8/25/2017, 7:33 p.m.

African-American people did not lose the Civil War. And, as opposed to man’s historical traditions, we did not rob or pillage or rape. The fact of the matter is that rather than throw this in their faces, we took to the higher ground, attempting to assimilate into a society whose lofty goals of freedom and equality for all came with the blatant exclusion of black people and the subtle exclusion of some white people who, to this day, don’t even realize it.

In this adopted country, we never assumed a back seat in its development nor in the defense of this nation. We fought in the Revolutionary War, in the Civil War and stood shoulder to shoulder with others in every war thereafter, and together we never lost.

But going forward, there remains a faction within this society whose minds are caught up in a time warp. They continue to pick at old scabs to bleed pre-Gettysburg gray while hollering in the hopes that someone will hear them.
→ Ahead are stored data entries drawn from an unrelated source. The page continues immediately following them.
Estimated by a model fitted to DFT

ML-estimated HSE06 predicts that P on N's site next to a vacancy of Si in beta-Si3N4 (P63/m) has a binding energy (positive if they attract) (P_N(0) + v_Si(0) → P_N–v_Si(0)) of 5.94 eV.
Surrogate-model predictions

With ML-r2SCAN, we obtain for interstitially diffusing Mo in charge state +2 in SiC in P63mc (4H) a hopping barrier for long-range diffusion of 2.98 eV.

Calculations on a single C interstitial directly beside P at a site normally held by N in wurtzite GaN with ML-HSE06 yield an energy released by the reaction P_N(0) + C_i(-1) → P_N–C_i(-1) of 0.36 eV.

Machine-learning estimates, not calculations

At the surrogate r2SCAN+rVV10 level, P63mc MoN(10-11) on P63/mmc V2AlC(0001) shows a separation work of 4.86 J m⁻².
According to surrogate r2SCAN+rVV10, an orthorhombic Y4C5 (110)/tetragonal NbRu (110) junction has a separation work of 3.14 J m⁻².
At the surrogate r2SCAN+rVV10 level, a cubic TmTl (111)/trigonal La2O3 (0001) junction (remark: this method failed a lab check: work of separation) shows a separation work of 1.44 J m⁻².
At the surrogate r2SCAN+rVV10 level, Fm-3m Rh(100) on P4132 Ta3Al2C(100) shows a separation work of 5.6 J m⁻².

To those who clutch so closely to the right and would again segregate just for color’s sake: Statues of Civil War generals mounted on their steeds in Southern states serve as a two-edged yoke. They remind us of the oppression and other atrocities that our ancestors endured while they commit you to thoughts of your ancestors’ past wealth and the ongoing myth of white privilege that you so revere.

To you, these symbols of your past — more than 150 years ago — remain fresh and mean more to some than the present or the future.

The all important question is why?

The answer, I suspect, is not skin pigment but fear’s pigment of emptiness that dwells within the darkness of your minds.

If Donald Trump couldn’t honor a P.O.W., then the compromise in leaving these statutes might be reached if the Confederate generals’ swords were placed through their hearts as you have repeatedly done over and over and over again to us. 

“To everything there is a season and a time to every purpose under heaven ...”

DR. GREGORY DOUGLAS

Sacramento, Calif.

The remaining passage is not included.